On Monday, Amazon explained in detail why a Netflix outage occurred on Christmas Eve. Apparently, a developer mistakenly erased data from Amazon's Elastic Load Balancing Service (ELB), PC Mag says. It took Amazon a while to determine the cause of the problem, and when initial recovery attempts failed, the Netflix outage was extended.
Amazon later posted an apology statement on their AWS website that read:
"We want to apologize. We know how critical our services are to our customers' businesses, and we know this disruption came at an inopportune time for some of our customers. We will do everything we can to learn from this event and use it to drive further improvement in the ELB service."
On Dec. 24, Netflix users reported issues with the Watch Instantly service on devices that support Netflix streaming. However, not all devices were affected and the problem was fixed by Tuesday, the company stated.
Amazon issued the following statement which further explains the Netflix outage,
"This data is used and maintained by the ELB control plane to manage the configuration of the ELB load balancers in the region (for example tracking all the backend hosts to which traffic should be routed by each load balancer).
Unfortunately, the developer did not realize the mistake at the time. After this data was deleted, the ELB control plane began experiencing high latency and error rates for API calls to manage ELB load balancers.

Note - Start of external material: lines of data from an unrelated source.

We ran r2SCAN on CuBiOTe (space group P4/nmm) (-0.75% uniaxial strain along [100]) and found that its energy relative to the unstrained cell is 0.354 meV/atom and its uniaxial stress, positive in tension is -0.799 GPa. We ran r2SCAN+D3(BJ) on Cd3AsBr3 (space group Pm) (remark: doubtful: it includes the strain energy of another functional's geometry) and found that its energy of formation is -0.8 eV per atom. When ZrMoSe4 (space group C2/m) is calculated with r2SCAN+rVV10, the lowest optical phonon at the zone centre (negative if imaginary) is 76.02 cm⁻¹. When ordered Sn0.5Si0.5O2 (space group I-4) is calculated with PBEsol, the volume is 18 Å³ per atom. When NiPd5 (space group Cmmm) is calculated with HSE06, the net moment is 0.5 μB per atom. We ran r2SCAN on MgTi2Zr (space group P4mm) and found that its resistivity from phonons at 300 K (in the basal plane) is 59.90 μΩ cm, its resistivity from phonons at 300 K (along c) is 75.90 μΩ cm, its electron-phonon coupling constant λ is 0.501 and its electrons' mean free path at 300 K is 4.763 nm. We ran HSE06+D3 on CaN2Cl2 (space group C2/m) (remark: doubtful: two programs disagree under rVV10) and found that its lattice constant c is 9.178 Å, its shortest distance from N to its first shell of neighbours is 1.102 Å and its longest distance from N to its first shell of neighbours is 1.102 Å. When Zr3IrZnNiAl3 (space group P-6) is calculated with PBEsol (remark: without LO-TO splitting), the top optical phonon is 349 cm⁻¹. When RbCd2BO3Cl2 (space group R32) is calculated with PBEsol, the static permittivity is 6. When Pt3Al (space group P-6m2) (on the lattice of Au3Al) is calculated with WC, the density of states within about 0.2 eV of the Fermi level is 0.582 states/eV per atom. When Li6SbO5I (space group F-43m) is calculated with PBEsol (remark: doubtful), the hole mass (harmonic mean over directions) is 2.354 m_e. When SnSiS4 (space group I-4) is calculated with PET-OMAD-S (machine-learned potential), the shear modulus (Hill average) is 11.92 GPa, the Young's modulus (Hill average) is 29.49 GPa, the elastic constant C11 is 34.70 GPa, the elastic constant C12 is 0.46 GPa, the elastic constant C13 is 19.06 GPa and the elastic constant C33 is 32.86 GPa. We ran PBEsol on Ca2In4Si3Ge (space group Cm) and found that its density of states within about 0.4 eV of the Fermi level is 0.178 states/eV per atom, its shear modulus (Hill average) is 28.45 GPa, its Young's modulus (Hill average) is 72.28 GPa, its highest zone-centre vibration of the computed cell is 296.7 cm⁻¹, its energy of mixing from CaIn2Ge2 and CaIn2Si2 in the P-3m1 structure is 0.378 meV/atom and its Poisson's ratio (Hill average) is 0.270. When BeSnPAs (space group I2_12_12_1) is calculated with MGGAC, the calculated smallest direct gap is 1.611 eV. We ran r2SCAN+D3(BJ) on CaN2 (space group I4/mmm) (on the lattice of SrN2) and found that its resistivity times mean free path, ρλ (in the basal plane) is 15.90 10⁻¹⁶ Ω m² and its resistivity times mean free path, ρλ (along c) is 7.616 10⁻¹⁶ Ω m². We ran r2SCAN on NbCr2C2 (space group R-3m) (+1.5% uniaxial strain along [1-100]) (remark: doubtful: the cell may not be fully relaxed) and found that its uniaxial stress, positive in tension is 5.328 GPa. When TiV2MoO6 (space group R3) (+2.4% biaxial strain in the (11-20) plane, other dimensions held) is calculated with PBEsol (remark: doubtful; without LO-TO splitting), the top optical phonon is 572 cm⁻¹. When Mg2Zn2CdS5 (space group Cm) is calculated with r2SCAN, the static permittivity is 8. We ran PBEsol on W2Al2SO7 (space group Imm2) and found that its highest zone-centre vibration of the computed cell is 805.8 cm⁻¹. When Ca3Ag (space group P-6m2) is calculated with HSE06, the bulk modulus is 20 GPa. We ran optB88-vdW on ordered MgAuAl0.5Ga0.5 (space group P-4m2) and found that its volume is 20 Å³ per atom. We ran r2SCAN on HgPb3Se3Te (space group R3m) (at 8 GPa) and found that its volume is 25 Å³ per atom. We ran LDA on hexagonal Li3P (space group P6_3/mmc) and found that its volume is 14 Å³ per atom. Experimentally, Li3P (P63/mmc) has a volume of 14.63 Å³/atom (167 K, diffraction). When LaFI2 (space group P6_3/mmc) is calculated with HSE06+BSE (remark: doubtful), the binding energy of the lowest direct exciton is 0.687 eV, the energy of the lowest bright exciton is 3.088 eV and the refractive index at 589 nm with excitons is 2.224. We ran r2SCAN on Ca3AsIBr2 (space group P4/mmm) and found that its density is 3.648 g/cm³, its mean distance to the nearest neighbour is 2.959 Å, its lattice constant a is 6.103 Å, its lattice constant c is 5.888 Å and its mean distance from the I site to its 4 nearest neighbours is 3.052 Å. We ran HSE06 on LaRu2GeP (space group I4mm) (+2% biaxial strain in the (001) plane) and found that its lowest optical phonon at the zone centre (negative if imaginary) is 112.8 cm⁻¹. When MnTe (space group F-43m) is calculated with SCAN, the net moment is 2.5 μB per atom. We ran PBEsol on Ta3Nb3As3Sb2P (space group C2) (-2.25% biaxial strain in the (001) plane) and found that its lowest optical phonon at the zone centre (negative if imaginary) is 84.38 cm⁻¹. We ran PBEsol on MgAg2SiS4 (space group I-42m) (on the lattice of MgAg2GeS4) and found that its lowest optical phonon at the zone centre (negative if imaginary) is 54.24 cm⁻¹, its mean electronic relative permittivity is 6.109 and its long-wavelength refractive index (mean over directions) is 2.472. When CsNa2Bi (space group Pmmn) (at 3 GPa) is calculated with r2SCAN+SOC, the calculated smallest direct gap is 0.478 eV. We ran SevenNet-l3i5+D3(BJ) (machine-learned potential) on YGaCO (space group R-3m) and found that its energy of formation is -1.4 eV per atom. When NbVO5 (space group Ama2) (+3.6% biaxial strain in the (001) plane, other dimensions held) is calculated with PBEsol, the energy relative to the unstrained cell is 23.73 meV/atom and the mean in-plane stress, positive in tension is 5.045 GPa.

Formula & Symmetry & System & Method & Remark & Result & observed \\
\hline
AgCd2GaS4 & Pmn21 & Ti_{Ga} defect, substitution level 1/4 & MACE-MPA-0 (machine-learned potential) & - & substitution energy -1.1 eV & - \\
SSc2Si & - & (11-20) thin film, around 7 Å thick, {110} surface in the parent cubic setting, substitutional Y on the outermost Sc sites & HSE06 hybrid DFT & doubtful & mean density of states in a window of roughly ±0.2 eV centred on EF 0.289 states/eV per atom & - \\
AlIrMgRh & F-43m & Ir_{Rh}^0 defect, 32-atom simulation cell & r2SCAN meta-GGA & - & mean density of states in a window of roughly ±0.4 eV centred on EF 0.287 states/eV per atom & - \\
Ga3In2P2Sb3 & Cm & Va_{P}^0 defect (next to 3 Ga and 1 In), pure-element reservoirs, 30-atom supercell & OFR2 & doubtful: it includes the strain energy of another functional's geometry & defect formation energy 2.4 eV & - \\
BaCuPt & P-6m2 & Sr_{Ba} defect, substitution level 1/8 & r2SCAN meta-GGA & - & mean density of states in a window of roughly ±0.4 eV centred on EF 0.396 states/eV per atom & - \\
MoO6Zr2 & C2/m & - & r2SCAN+rVV10 & - & calculated energy band gap 0.0 eV & - \\
beta-lutetium pyrosilicate & - & Hf_{Lu} defect, substitution level 1/6 & BLYP & - & calculated largest gap near EF 4.492 eV; calculated energy separation between the highest filled and lowest empty states 0.000 eV & undoped Lu2Si2O7 (C2/m): optical gap = 7.15 eV (10 K, exciton peak in synchrotron VUV luminescence excitation) \\
AlIn3NP3 & Cm & - & HSE06 hybrid DFT & - & calculated energy band gap 0.0 eV & - \\
Ga2Se2Te & I41md & Ti_{Ga} defect, substitution level 1/16 & r2SCAN+rVV10 & - & calculated largest gap near EF 0.814 eV; calculated energy separation between the highest filled and lowest empty states 0.627 eV & - \\
In4AlP2As3 & Cm & Hg substituting for In (site 2 of 4), 1 in 12 & HSEsol & doubtful: a missing or small moment may come from starting with too little spin, or none & M_tot per cell 0.000 μ_B; maximum local spin moment 0.000 μ_B & - \\
Hf2S4Se2Ta & P3m1 & Va_{S}^0 defect (site 2 of 4), pure-element reservoirs, 36-atom supercell & r2SCAN+rVV10 & - & defect formation energy 3.0 eV & - \\
CuLaPdSb2 & P4/nmm & Va_{Sb}^0 defect (4-fold site), pure-element reservoirs, 40-atom supercell & HSE06 hybrid DFT & doubtful: it includes the strain energy of another functional's geometry & defect formation energy 0.7 eV & - \\
CoNi3Cu2Al6 & Amm2 & neutral Ni vacancy (site 3 of 3), 24-atom cell & r2SCAN meta-GGA & - & mean density of states in a window of roughly ±0.4 eV centred on EF 0.390 states/eV per atom & - \\
Mg2Cd2ZnS5 & Imm2 & (100) surface, 8.0 Å film & r2SCAN+D3(BJ)-ATM & - & E_surf 0.6 J m-2 & - \\
TaTi8(100) surface & I4/mmm & d_slab = 8.7 Å & r2SCAN meta-GGA & - & E_surf 2.0 J m-2 & - \\
Pb3Se4Sn(100) surface & I4/mmm & d_slab = 6.1 Å & BEEF-vdW & doubtful: it includes the strain energy of another functional's geometry & E_surf 0.2 J m-2 & - \\
Au6AgIn2 & P42/mnm & (100) surface, 17.8 Å film & vdW-DF-cx & - & mean density of states in a window of roughly ±0.2 eV centred on EF 0.322 states/eV per atom & - \\
4H-GeC & P63mc & neutral Ge vacancy (site 1 of 2), 32-atom cell & DFT-LDA & - & calculated largest gap near EF 1.100 eV; calculated energy separation between the highest filled and lowest empty states 0.000 eV & - \\
Al4Co3Ni2Ru3 & P2/m & - & PBEsol+DMFT & - & calculated energy band gap 0.0 eV & - \\
BPt2Yb & P6222 & Va_{Yb}^0 defect, pure-element reservoirs, 36-atom supercell & DFT (PBEsol) & - & defect formation energy 4.4 eV & - \\
Ge2HgS2(11-20) surface & R-3m & d_slab = 5.4 Å & optB88-vdW & - & valence band maximum below the vacuum level 4.7 eV & - \\
ScTeI & - & sheet & HSE06 hybrid DFT & - & valence band maximum below the vacuum level 5.7 eV & - \\
B3Ir3Ni & R-3 & Se_{B} defect, 8.33% Se doping & r2SCAN meta-GGA & - & lattice parameter along the a axis 6.265 angstrom; c-axis lattice parameter 14.14 angstrom; average of the 8 shortest interatomic distances from the doping site 2.553 angstrom; per-atom volume change ΔV/V0 4.586 % & - \\
AlCo3Ga2(110) surface & P4/mmm & d_slab = 6.0 Å & r2SCAN meta-GGA & - & mean density of states in a window of roughly ±0.2 eV centred on EF 0.779 states/eV per atom & - \\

{"formula": "SeSn2Te", "sg": "R-3m", "case": "neutral tellurium vacancy (VTe), 28 atoms per supercell", "xc": "PW91", "remark": "doubtful", "net spin moment of the cell [μB]": 0.015}
{"formula": "Li2NbO6Ta", "sg": "R3", "case": "neutral tantalum vacancy (VTa), 40 atoms per supercell", "xc": "RPBE", "net spin moment of the cell [μB]": 4.998, "largest spin moment on one atom [μB]": 0.608}
{"formula": "copper chromium disulfide (CuCrS2)", "sg": "R3m", "case": "neutral chromium vacancy (VCr), (0001)-oriented, in-plane biaxial strain of +3%, supercell size 28 atoms", "xc": "DFT (PBEsol)", "remark": "doubtful: the moment doesn't fit the electron count, so bands are partly filled on this k-mesh", "net spin moment of the cell [μB]": 15.15, "largest spin moment on one atom [μB]": 2.680}
{"formula": "Cd3Hg3SSe2Te3", "sg": "Cm", "case": "neutral tellurium antisite on the mercury site (TeHg) (site 2 of 2), 36 atoms per supercell", "xc": "PBE+D4", "remark": "doubtful", "net spin moment of the cell [μB]": 0.000}
{"formula": "InGa3Se3S", "sg": "P3m1", "case": "Sn substituting for Ga (next to 1 Ga and 3 S), 1 in 12", "xc": "PBE+D3(BJ)", "remark": "doubtful", "net spin moment of the cell [μB]": 0.106, "largest spin moment on one atom [μB]": 0.015}
{"formula": "sodium hydride (NaH)", "sg": "I4/mmm", "case": "barium substitutional on sodium (BaNa), +1% biaxial strain in the (001) plane, 1/16 doping", "xc": "DFT (PBE)", "remark": "doubtful", "net spin moment of the cell [μB]": 1}
{"formula": "Sc2InN3", "sg": "P-3m1", "case": "Hg substituting for In, under +3% of biaxial strain in the (0001) plane ({111} on the underlying cubic axes), 1 in 4", "xc": "HSE06 hybrid DFT", "remark": "doubtful", "net spin moment of the cell [μB]": 0.500, "largest spin moment on one atom [μB]": 0.057}
{"formula": "Cs2BiSbO4", "sg": "C2", "case": "N substituting for O (next to 1 Sb), 6.25% N", "xc": "rSCAN", "net spin moment of the cell [μB]": 1, "largest spin moment on one atom [μB]": 0.354}
{"formula": "zinc germanium dinitride (ZnGeN2)", "sg": "P3m1", "case": "neutral zinc antisite on the germanium site (ZnGe), 36 atoms per supercell", "xc": "DFT (PBEsol)", "remark": "doubtful", "net spin moment of the cell [μB]": 0.122, "largest spin moment on one atom [μB]": 0.025}
{"formula": "elemental sulfur (S)", "sg": "P3121", "case": "substitutional bismuth dopant (BiS), 1-in-27 replacement", "xc": "DFT (PBE)", "net spin moment of the cell [μB]": 1, "largest spin moment on one atom [μB]": 0.382}
{"formula": "MgO4Zn3", "sg": "Pm-3m", "case": "phosphorus substitutional on oxygen (PO) (next to 2 Mg and 4 Zn), 1-in-16 replacement", "xc": "PBE+U", "remark": "doubtful: the moment doesn't fit the electron count, so bands are partly filled on this k-mesh", "net spin moment of the cell [μB]": 0.826, "largest spin moment on one atom [μB]": 0.185}
{"formula": "YSc4N5", "sg": "R-3m", "case": "Si substituting for N (site 1 of 3), 1 in 15", "xc": "DFT (PBEsol)", "remark": "doubtful", "net spin moment of the cell [μB]": 0.150, "largest spin moment on one atom [μB]": 0.027}
{"formula": "CsI", "sg": "Fm-3m", "case": "Se substituting for I, 1 in 16", "xc": "DFT (PBE)", "net spin moment of the cell [μB]": 1, "largest spin moment on one atom [μB]": 0.902}
{"formula": "α-magnesium dihydride", "case": "copper substitutional on magnesium (CuMg), 1-in-16 replacement", "xc": "r2SCAN meta-GGA", "net spin moment of the cell [μB]": 0.999, "largest spin moment on one atom [μB]": 0.420}
{"formula": "AlPS2Se2", "sg": "P-4", "case": "neutral phosphorus self-interstitial (P_i), 24 atoms per supercell", "xc": "PBE+D3", "remark": "doubtful", "net spin moment of the cell [μB]": 0.000, "largest spin moment on one atom [μB]": 0.000}
{"formula": "WO3", "sg": "P-421m", "case": "N substituting for O (next to 1 W), 8.33% N", "xc": "TPSS", "net spin moment of the cell [μB]": 1, "largest spin moment on one atom [μB]": 0.498}
{"formula": "Bi3SbSe2Te4", "sg": "Cm", "case": "Si substituting for Bi (site 3 of 3), 1 in 9", "xc": "PBE+D3(BJ)", "remark": "doubtful: the moment doesn't fit the electron count, so bands are partly filled on this k-mesh", "net spin moment of the cell [μB]": 0.556, "largest spin moment on one atom [μB]": 0.065}
{"formula": "PtS2Se2Sn", "sg": "P3m1", "case": "antimony substitutional on tin (SbSn), 1-in-4 replacement", "xc": "DFT (PBE)", "remark": "doubtful: the moment doesn't fit the electron count, so bands are partly filled on this k-mesh", "net spin moment of the cell [μB]": 0.555, "largest spin moment on one atom [μB]": 0.069}
{"formula": "tellurium(I) iodide (TeI)", "case": "selenium substitutional on iodine (SeI) (2-fold site) in a sheet, 1-in-16 replacement", "xc": "HSE03", "remark": "doubtful", "net spin moment of the cell [μB]": 1}
{"formula": "AlN3ScY", "sg": "P3m1", "case": "neutral scandium vacancy (VSc), 24 atoms per supercell", "xc": "r2SCAN meta-GGA", "remark": "doubtful", "net spin moment of the cell [μB]": 2.958, "largest spin moment on one atom [μB]": 0.294}
{"formula": "rock-salt lead monotelluride", "sg": "Fm-3m", "case": "indium substitutional on lead (InPb), 1-in-16 replacement", "xc": "DFT-LDA", "remark": "doubtful", "net spin moment of the cell [μB]": 0.007, "largest spin moment on one atom [μB]": 0.001}
{"formula": "Al2GaN3", "sg": "I4/mmm", "case": "carbon substitutional on nitrogen (CN) (next to 2 Al and 4 Ga), 1-in-15 replacement", "xc": "RPBE", "remark": "doubtful: the moment doesn't fit the electron count, so bands are partly filled on this k-mesh", "net spin moment of the cell [μB]": 0.820, "largest spin moment on one atom [μB]": 0.146}
{"formula": "lithium hexafluoroarsenate(V) (LiAsF6)", "sg": "R-3", "case": "ruthenium substitutional on arsenic (RuAs), 1-in-4 replacement", "xc": "DFT (PBE)", "net spin moment of the cell [μB]": 3}
{"formula": "aluminum trichloride (AlCl3)", "case": "cadmium substitutional on aluminum (CdAl) in a sheet, 1-in-8 replacement", "xc": "DFT (PBE)", "net spin moment of the cell [μB]": 1, "largest spin moment on one atom [μB]": 0.049}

The ELB service had authorized additional access for a small number of developers to allow them to execute operational processes that are currently being automated. This access was incorrectly set to be persistent rather than requiring a per access approval. This would have prevented the ELB state data from being deleted in this event.
We have reverted this incorrect configuration and all access to production ELB data will require a per-incident CM approval."